The key findings of the literature review with regard to international donor assistance and private funding for independent media are as follows:
- The United States and Germany are the largest contributors of international media assistance (Myers & Juma, 2018); China is emerging as a large donor for media and communications infrastructure projects although it is less interested in freedom of the media (Myers & Juma, 2018);
- Most aid agencies are not willing to provide long term support which can incubate independent media until they become financially self-sufficient (World Association of Newspapers, 2011);
- Donors acknowledge that in some regions the market does not provide adequate incentives for private media to become financially independent (Peters, 2010);
- The majority of independent media start-ups in developing countries obtain most of their funding from grants from private foundations (Cook, 2016).
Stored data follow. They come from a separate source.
Simulation summary

crystal & space group & case & functional & remark & result \\
\hline
vitreous SiO$_2$ & - & one Ar atom, closest guest–host pair Ar···O at 2.57 Å, in one cell's bottleneck, bounded by a ring of 7 Si plus 7 O and centred 2.2 Å from the nearest atom of the glass without the guest & rev-vdW-DF2 on r2SCAN+rVV10 geometries & not checked against measurements; a learned potential made the glass & energy barrier for permeation from the gas phase to the highest saddle point on the most favourable path through the glass 1.24 eV; energy barrier for diffusion along the easiest path through the glass (highest point minus lowest-energy site) 1.39 eV \\
H_i near the a-Al$_2$O$_3$/a-SiO$_2$ interface & - & site in a-SiO$_2$ at 3.5 Å from interface no. 2, bound to 1 O in the +1 state and to 2 Al in the -1 state & HSE06 hybrid DFT & one site in one model; a metastable level; not converged with the cell's size; its depth differs with its charge; this method missed its lab check & E(+1/0) − E$_V$, with E$_V$ of amorphous Al$_2$O$_3$ 5.11 eV; E$_{CBM}$(a-Al$_2$O$_3$) − ε(+1/0) 0.33 eV; E(+1/0) − E$_V$, with E$_V$ of amorphous SiO$_2$ 5.60 eV; E$_{CBM}$(a-SiO$_2$) − ε(+1/0) 1.88 eV \\
near-interface oxygen vacancy in a-Al$_2$O$_3$/a-InGaZnO$_4$ & - & at a depth of 3.1 Å in amorphous Al$_2$O$_3$ from interface 2, 3-fold coordinated by Al & HSE06 hybrid DFT & one site in one model; one charge is only metastable; not converged with the cell's size; a lower structure may be missing; this method missed its lab check; includes rebonding & ΔQ (+2/0) 19.8 amu^½ Å \\
gaseous xenon difluoride (XeF2) & - & F atom (bonded to Xe; one of 2 alike), single molecule in vacuum & r2SCAN+rVV10 & - & bonded F–Xe distance 1.99 Å \\
H-capped Si(111) with H bonded 1:1 to the top-layer Si atoms & - & surface Si atom (bonded to 3 Si, and to C of the adsorbate; 0.1 Å above the adsorbate-free surface's top heavy atom) beside reacted C2H4 (turned into C2H5 (with H from the slab, on Si)), surface concentration Γ = 0.87 nm⁻² & r2SCAN+rVV10 & other products may be lower & smallest bond length d(Si–Si) 2.35 Å; maximum Si–Si bond length 2.36 Å; interatomic distance of the Si-C bond (substrate to adsorbate) 1.90 Å \\
transition structure for RhH$_2$(OH)(CO)$_3$ formation from RhH(CO)$_3$ and H$_2$O by gas-phase oxidative addition & - & singlet reaction channel & ωB97X-D3(BJ) & - & r_O–H (breaking bond) 1.49 Å; Mayer bond order of the breaking O–H bond 0.29; r(Rh–O) for the bond being formed 2.11 Å; Mayer bond order of the incipient Rh···O bond 0.59; r(Rh–H) for the bond being formed 1.59 Å; Mayer bond order of the incipient Rh···H bond 0.64 \\
O$_2$* on hexagonal La$_2$O$_3$(0001) hydroxylated to 10.0 OH per nm² & - & adsorbed as the whole molecule, 0.83 per square nanometre & rev-vdW-DF2//r2SCAN+rVV10 & not checked against measurements; one of several forms of this termination; the surface is metastable, as it has a lower form & ΔE$_{ads}$ (negative means binding) -0.19 eV \\
bare (0001) face of ruthenium & - & reaction HfCp(NMe2)3 → C11H22HfN3* + H* (by C-H scission; HfCp(NMe2)3 = (cyclopentadienyl)tris(dimethylamido)hafnium) at a full inhibitor layer of 1,3-dimethylimidazol-2-ylidene (bound by IMe → C5H7N2* + ½ H2; 3.8 per nm²), in-plane cell area 1.57 nm², pressure of the gas 10 Pa & transition-state theory on optB88-vdW//r2SCAN+rVV10 & not checked against measurements; from a constrained structure, not a true saddle; the final products' energy is unknown; with estimated vibrations & log10 of the site-normalised net rate (s⁻¹) at 150 °C, parallel reactions not considered -43.6; log10 of the site-normalised net rate (s⁻¹) at 250 °C, parallel reactions not considered -36.6; log10 of the site-normalised net rate (s⁻¹) at 350 °C, parallel reactions not considered -31.8 \\
reaction Zn(C2H5)(acac)* → Zn(acac)* + C2H5* on Ni(111) & - & acac: acetylacetonate & harmonic transition-state theory on optB88-vdW//rev-vdW-DF2 & the same calculation in rev-vdW-DF2 missed its lab check on barriers; no saddle, as the path falls straight to the products & log10(k$_1$/s⁻¹), forward step, T = 200 °C 7.9; log10(k$_1$/s⁻¹), forward step, T = 300 °C 8.6; log10(k$_1$/s⁻¹), forward step, T = 400 °C 9.1; log10 of the reverse rate constant in s⁻¹ at 300 °C, per site at unit coverages 6.5; base-10 logarithm of the reactive sticking coefficient at 300 °C 0.0 \\
P substituting for one Cu atom at a depth of 4.1 Å in Cu(111) & - & - & RPBE on rescaled rev-vdW-DF2 geometries & the same calculation in rev-vdW-DF2 missed its lab check on pure metals & P-on-Cu defect formation energy E$_f$ (chemical potentials: gas-phase PH$_3$ − 3/2 H$_2$ for P, elemental solid for Cu) 0.33 eV \\
isolated neutral S–Cs atom pair & - & state: lowest found, energy reference: free atoms & scalar-relativistic MP2 & not checked against measurements & interaction potential at an internuclear distance of 1.5 Å 23.89 eV; interaction potential at an internuclear distance of 1.6 Å 15.72 eV; interaction potential at an internuclear distance of 1.8 Å 6.385 eV; interaction potential at an internuclear distance of 2 Å 1.750 eV; interaction potential at an internuclear distance of 2.2 Å -0.603 eV; interaction potential at an internuclear distance of 2.4 Å -1.799 eV \\
Ge–Si bond cleavage in GeF$_3$-SiH$_3$ (a cluster model of SiGe) by HF in aqueous solution & - & 3 extra explicit H2O, [etchant] = 1 M, associative pathway & ωB97M-V/C-PCM//B3LYP-D4 & this method missed its lab check & ΔG(separated reactants → reactant complex) at 25 °C 12.6 kJ/mol; activation free energy ΔG‡ from the isolated reactants to TS1 at 25 °C (H transfer with formation of the Ge-F bond) 17.3 kJ/mol; ΔG of the adduct intermediate with respect to the separate reactants at 25 °C 16.2 kJ/mol; Gibbs energy of the second transition state relative to the separated reactants (Ge-O forms, Ge-Si breaks and H transfer, 25 °C) 188.9 kJ/mol; free energy of the product complex with respect to the isolated reactants at 25 °C -14.8 kJ/mol \\
cubic Au$_3$Cd & No. 221 & DFT-r2SCAN optimised crystal structure & r2SCAN+SOC & - & ρ₀ × λ, isotropic constant electron mean free path 9.06 ×10⁻¹⁶ Ω m² \\
amorphous Si3N4 with 4.3 NH2 and 4.3 NH per nm² & - & reaction Mo(C6H6)2 → Mo(C6H6)* + C6H6 at a full inhibitor layer of acetic acid (bound by AcOH + NH2* → C2H3O2* + NH3; 4.3 per nm²), 1.16 nm² cell, gas at 10 Pa & transition-state theory on r2SCAN+rVV10 & not checked against measurements; a structure isn't fully relaxed; from a constrained structure, not a true saddle; its edge-sharing tetrahedra may be unusually reactive; one patch of a glass that a learned potential made; the slab has a lower form; the true top may be higher; with estimated vibrations & log10 of the site-normalised net rate (s⁻¹) at 150 °C, parallel reactions not considered -11.8; log10 of the site-normalised net rate (s⁻¹) at 250 °C, parallel reactions not considered -8.9; log10 of the site-normalised net rate (s⁻¹) at 350 °C, parallel reactions not considered -7.0 \\
the Σ3 (55-1)/(117)[1-10] asymmetric tilt grain boundary in CsCl-type NiAl & - & - & LAK + Landauer transport & the same calculation in r2SCAN missed its lab check on pure metals' clean boundaries; a lower structure may exist & area-normalized resistance 0.744 fΩ m²; electron reflection coefficient R (mean), (55$\bar{1}$) side incidence 44.5 %; electron reflection coefficient R (mean), (117) side incidence 41.3 %; Landauer conductance per unit cross-sectional area 0.5767 ×10¹⁵ S/m² \\
Au & Fm-3m & free-standing 0.62 nm thick (100) film, 3 atomic layers, 300 K, current along [001] & r2SCAN meta-GGA & not checked against measurements & ballistic conductance per unit width at E − E$_F$ = -0.2 eV 7.44 G₀/nm; ballistic conductance per unit width at E − E$_F$ = -0.1 eV 7.62 G₀/nm; ballistic conductance per unit width at E − E$_F$ = +0.1 eV 7.84 G₀/nm; ballistic conductance per unit width at E − E$_F$ = +0.2 eV 8.07 G₀/nm \\
amorphous In-Ga-Zn oxide (In:Ga:Zn = 5:1:3) & - & O atom (neighbours Zn at 2.11 Å (which has 4 O), In at 2.12 Å (5 O), Zn at 2.20 Å (5 O), In at 2.32 Å (5 O); 2.54 Å from the defect) at an O vacancy (charge +2; the missing O was bonded to 3 In; nearest metals In at 2.3 Å, In at 2.6 Å, In at 2.6 Å, Zn at 2.9 Å and In at 2.9 Å) & LAK on r2SCAN geometries & such values missed their lab check; a learned potential made the glass & C_Q(¹⁷O) -1.64 MHz; asymmetry parameter of the nuclear quadrupole interaction 0.22 \\
Al-terminated CsCl-type RuAl(100) roughened by 0.5 monolayer of its own atoms on random lattice sites & - & mean of 2 samples, 142 Å² surface cell & LAK + Boltzmann transport & the same calculation in r2SCAN missed its lab check on pure metals; a wider cell would probably scatter more & fraction of drift momentum lost in surface scattering, 1 - p (0 if specular) 0.442; one surface's contribution to (ρ − ρ$_0$)d in a thick film 3.63 μΩ cm nm \\
the reaction cyclo[C(CH2CH3)(SiH2)CHCHCHCH]* → (EtCp)* + SiH2* on Ru/Si-terminated CsCl-type RuSi(110) & - & - & r2SCAN+rVV10//rev-vdW-DF2 & the same calculation in rev-vdW-DF2 missed its lab check & intrinsic activation energy of the surface step, from the adsorbed reactant 1.05 eV \\
amorphous-phase InGaZnO$_4$ & - & Zn atom (bonded to 5 O at 1.93 to 2.25 Å), defect-free quenched configuration #1 & LAK on r2SCAN geometries & such values missed their lab check; a learned potential made the glass & ⁶⁷Zn quadrupolar coupling constant C_Q -20.3 MHz \\
SiH$_3$(NiPr$_2$)/C54-TiSi$_2$(001), clean surface & - & adsorbed as the whole molecule, 0.64 per square nanometre & optB88-vdW & the thin slab distorts; the surface is metastable, as it has a lower form; a bond of the surface opens & d$_{min}$(Si_ads-Ti_surf) 2.63 Å \\
O vacancy with added 2 H near the interface of HfO2/SiO2 on Si0.75Ge0.25(001) strained to Si & - & at a depth of 0.1 Å in a-SiO$_2$ from interface 1, its boundary with the upper Si$_{0.75}$Ge$_{0.25}$(001) surface & HISS & one site in one model; not checked against measurements & ΔE(passivation) with H$_2$ molecules as the source or sink of atoms, for ε$_F$ at midgap in Si$_{0.75}$Ge$_{0.25}$ (negative values exothermic) -0.28 eV \\
VH⁺ formation from gas-phase V(O)H (e⁻ + V(O)H → VH⁺ + O + 2e⁻) & - & - & ωB97M-V//ωB97X-D3(BJ) & not checked against measurements; unsure, as CCSD(T) disagrees & 0 K thermochemical limit for the reaction 13.10 eV \\
the gas-phase abstraction TiCpCl3 + SiH3 → TiCpCl2 + SiH3Cl & - & - & r2SCAN-D4//ωB97X-D3(BJ) & the same calculation in ωB97M-V missed its lab check on activation energies & activation enthalpy ΔH‡ at 298 K for the doublet pathway from isolated reactants -10.1 kJ/mol \\
gaseous IrCp(CO)(PMe3) & - & name: carbonyl(cyclopentadienyl)(trimethylphosphine)iridium & ωB97M-V without VV10//ωB97X-D3(BJ) & not checked against measurements & isotropic static electronic polarizability 24.7 Å³ \\
4H-SiC & - & Tc substitutional on Si, Si(k) site, total magnetization 2 μ_B (q = +1) and 1 μ_B (q = 0) & r2SCAN meta-GGA & such values missed their lab check & E(q = +1, R$_{eq}$ of q = 0) − E(q = +1, R$_{eq}$ of q = +1) 0.25 eV; Huang–Rhys factor in charge state +1, starting from the geometry of charge state 0 4.2; effective vibrational energy ħΩ of the charge +1 state along the +1/0 configuration coordinate 45 meV; E(q = 0, R$_{eq}$ of q = +1) − E(q = 0, R$_{eq}$ of q = 0) 0.23 eV; Huang–Rhys factor in charge state 0, starting from the geometry of charge state +1 4.0; effective vibrational energy ħΩ of the charge 0 state along the +1/0 configuration coordinate 43 meV \\
bare W(110) & - & reaction HfCl4 → HfCl3* + Cl* at a full inhibitor layer of bis(dimethylamino)dimethylsilane (bound by SiMe2(NMe2)2 → SiC4H12N* + C2H6N*; 1.3 per nm²), 1.48 nm² cell, gas at 10 Pa & transition-state theory on r2SCAN+rVV10 & not checked against measurements; from a constrained structure, not a true saddle; the inhibitors move aside, over an unknown barrier; the product can fall back, so it assumes a further step that takes 1 s; the top may be a constrained point on the way into the layer; with estimated vibrations & log10 of the site-normalised net rate (s⁻¹) at 150 °C, parallel reactions not considered 0.6; log10 of the site-normalised net rate (s⁻¹) at 250 °C, parallel reactions not considered -2.1; log10 of the site-normalised net rate (s⁻¹) at 350 °C, parallel reactions not considered -4.0 \\
amorphous In-Zn mixed oxide with a molar In-to-Zn ratio of 1:3 & - & In atom (bonded to 6 O at 2.09 to 2.40 Å), defect-free quenched configuration #1 & r2SCAN meta-GGA & such values missed their lab check, which had only other elements; a learned potential made the glass & ¹¹⁵In nuclear quadrupole coupling constant (C_Q) 285 MHz; asymmetry parameter of the nuclear quadrupole interaction 0.32 \\
3C-GaP & - & P antisite on the Ga site, ground-state structure at each charge state q & HSE06 hybrid DFT & not checked against measurements & change in defect formation energy at -1.5% volumetric strain under hydrostatic deformation, charge state +1, Fermi level at the VBM -1 meV; change in defect formation energy at +1.5% volumetric strain under hydrostatic deformation, charge state +1, Fermi level at the VBM -2 meV; strain-induced change in formation energy of the defect in charge state +1 with the Fermi level at the valence band maximum, most favourable orientation, (001) biaxial strain of -2% 52 meV; strain-induced change in formation energy of the defect in charge state +1 with the Fermi level at the valence band maximum, most favourable orientation, (001) biaxial strain of +2% 111 meV; formation energy at -1% strain under [110] uniaxial stress relative to the unstrained crystal, charge state +1, energetically most favourable orientation, Fermi level at the valence band maximum 28 meV; formation energy at +1% strain under [110] uniaxial stress relative to the unstrained crystal, charge state +1, energetically most favourable orientation, Fermi level at the valence band maximum -4 meV \\
amorphous In-Ga-Zn-O (In:Ga:Zn = 4:2:3) & - & H atom (neighbours Ga at 1.72 Å (which has 3 O), In at 2.09 Å (4 O), In at 2.18 Å (5 O); nearest O at 2.45 and 2.48 Å; H at 2.08 Å) at an O vacancy holding two H (charge 0; as two H on metals; the missing O was bonded to 2 In and 2 Ga; nearest metals Ga at 1.7 Å, Ga at 2.2 Å, In at 2.4 Å, In at 2.4 Å and Zn at 3.6 Å) & LAK on r2SCAN geometries & such values missed their lab check, which had only other elements; a learned potential made the glass & ²H quadrupole coupling constant C_Q 0.054 MHz; asymmetry parameter of the nuclear quadrupole interaction 0.46 \\
the aqueous cleavage of the Ge-O bond of Ge(OGeH3)(OH)2-OGeH3 (a cluster model of GeO2) by F⁻ & - & 3 further explicit waters, etchant at 1 mol/L, associative path & LC-ωPBE-D3(BJ)/SMD//B3LYP-D4 & this method missed its lab check & ΔG‡(25 °C, largest rise from reactants or any earlier minimum) 77.6 kJ/mol; log10 of the Eyring rate constant per bond (s⁻¹) at 25 °C and 1 M etchant -0.8 \\
*SiCl$_4$ → *SiCl$_3$ + *Cl over Mo(111) & - & - & optB88-vdW//rev-vdW-DF2 & the same calculation in rev-vdW-DF2 missed its lab check; it probably has a faster way to split; no saddle, as the path falls straight to the products; a reactant or product has no intact minimum; further bonds break past the saddle & E$_{max}$(proposed path) − E(gas-phase reactant) -2.87 eV \\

- The Media Development Loan Fund (MDLF) is a revolving loan fund which provides low or no interest loans, leases or equity to independent media, especially in developing and former Soviet bloc countries (Weiss, 2010). B29, The Mail & Guardian and Malaysiakini.com are examples of sustainable independent media which were initially financed by MDLF (World Association of Newspapers, 2011);
- There are models for using guarantees to support independent media such as USAID’s Development Credit Authority, but adaptation is necessary and the risks are not fully known (World Association of Newspapers, 2011), and
- There are very few examples of accelerators. The Open Society Foundation sponsors the JamLab accelerator in South Africa (Tshabalala, 2018).
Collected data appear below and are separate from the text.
{"compound": "Mg3HgSe4", "space_group": "P-43m, #215", "system": "Sb_Se defect, 1 out of 16", "method": "DFT-r2SCAN", "a [Å]": 6.038, "⟨d⟩ from the doped site to its 4 NNs [Å]": 2.776, "per-atom volume change ΔV/V0 [%]": 1.782}
{"compound": "Mg2Pd2In3", "space_group": "C2/m, #12", "system": "(110) slab, 7.8 Å thick film", "method": "r²SCAN+SOC", "remark": "doubtful: it includes the strain energy of another functional's geometry", "surface energy [J m⁻²]": 0.81}
{"compound": "CaNbO3", "space_group": "R-3m, #166", "method": "PBEsol+DMFT", "computed bandgap energy [eV]": 0.00}
{"compound": "TaMoAs2", "space_group": "P-3m1, #164", "system": "Nb_Mo defect, 1 out of 9", "method": "DFT-r2SCAN", "substitutional energy [eV]": -1.07}
{"compound": "ScZrPtPd", "space_group": "F-43m", "method": "DFT-PBEsol", "volume per atom [Å³ per atom]": 17.8}
{"compound": "Sb2S3", "space_group": "P-1", "system": "Si substituting for Sb (site 3 of 4), 1 in 16", "method": "rVV10", "substitutional energy [eV]": 0.40}
{"compound": "LiPdH", "space_group": "P4/mmm, #123", "system": "(110) slab, 3.9 Å thick film", "method": "DFT-PBEsol", "density of states N(E) averaged over approximately EF ± 0.2 eV [states/eV per atom]": 0.147}
{"compound": "PtPdTe3Se", "space_group": "P3m1, #156", "system": "2D sheet, number of layers: 1", "method": "r²SCAN+D3(BJ)", "remark": "doubtful", "vacuum work function [eV]": 5.29}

Ca$_{3}$Zr$_{2}$O$_{7}$ member of the Ruddlesden-Popper homologous series, (001) film at 0% biaxial strain, space group Cmc21, the ideal Ruddlesden-Popper cell's axes a ≤ b by PBEsol on r2SCAN+rVV10 geometries (remark: not checked against measurements) => site-averaged aa component of the Ca Born effective charge tensor 2.37 e, mean Born charge of calcium in the b direction 2.37 e, average Born effective charge of Ca along the c axis 2.49 e, site-averaged aa component of the Zr Born effective charge tensor 5.76 e, mean Born charge of zirconium in the b direction 5.76 e, average Born effective charge of Zr along the c axis 5.20 e
perovskite cell of 8 CaTiO$_{3}$ units with co-substitution of 1 Ti by Sc and 1 O by F, lowest arrangement found, stress-free, space group P1, pseudocubic axes a ≤ b ≤ c by PBEsol on r2SCAN+rVV10 geometries (remark: not checked against measurements) => site-averaged aa component of the Ca Born effective charge tensor 2.39 e, mean Born charge of calcium in the b direction 2.42 e, average Born effective charge of Ca along the c axis 2.50 e, site-averaged aa component of the Ti Born effective charge tensor 6.62 e, mean Born charge of titanium in the b direction 6.62 e, average Born effective charge of Ti along the c axis 6.32 e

Sustainability is a serious threat to independent media in the developing world (Cook, 2016). Consumers of independent media in developing countries are generally reluctant to pay for access (Cook, 2016; Sen & Nielsen, 2016). The main findings with regard to business models for independent media models are:
- The sales model of revenue generation is in peril across the world. There are a few examples of independent media outlets which generate revenue from memberships, subscriptions and sponsorships in Latin America and the Middle East (Breiner, 2014);
- The advertising model is generally in decline and there is no consensus regarding the viability of this model for independent media in developing countries (Cook, 2016; Nelson & Susman-Pena, 2012; Sen & Nielsen, 2016);
- The Quint and The Scroll are examples of successful independent media start-ups in India which earn revenue from advertising (Sen & Nielsen, 2016). In addition, there are a few examples of independent news websites in developing countries which earn revenue from native advertising, banner ads and affiliate marketing (Breiner, 2014);
- Mixed revenue models or cross-subsidising of media businesses with complementary for-profit business activities is growing in developing countries (Breiner, 2014; Ladeas, 2015);
- Crowdfunding has been used by a few media outlets in Europe and Latin America (Breiner, 2014; Živković, 2016);
- Donations have a poor record for raising revenue in developing countries (Cook, 2016), and
- Not for profit media are growing in developing countries, such as The Wire and Khabar Laharyia in India. However, limited case study evidence indicates that they have not yet found a sustainable business model (Sen & Nielsen, 2016). There is no reference to gender or disability in the literature on funding or business models for independent media.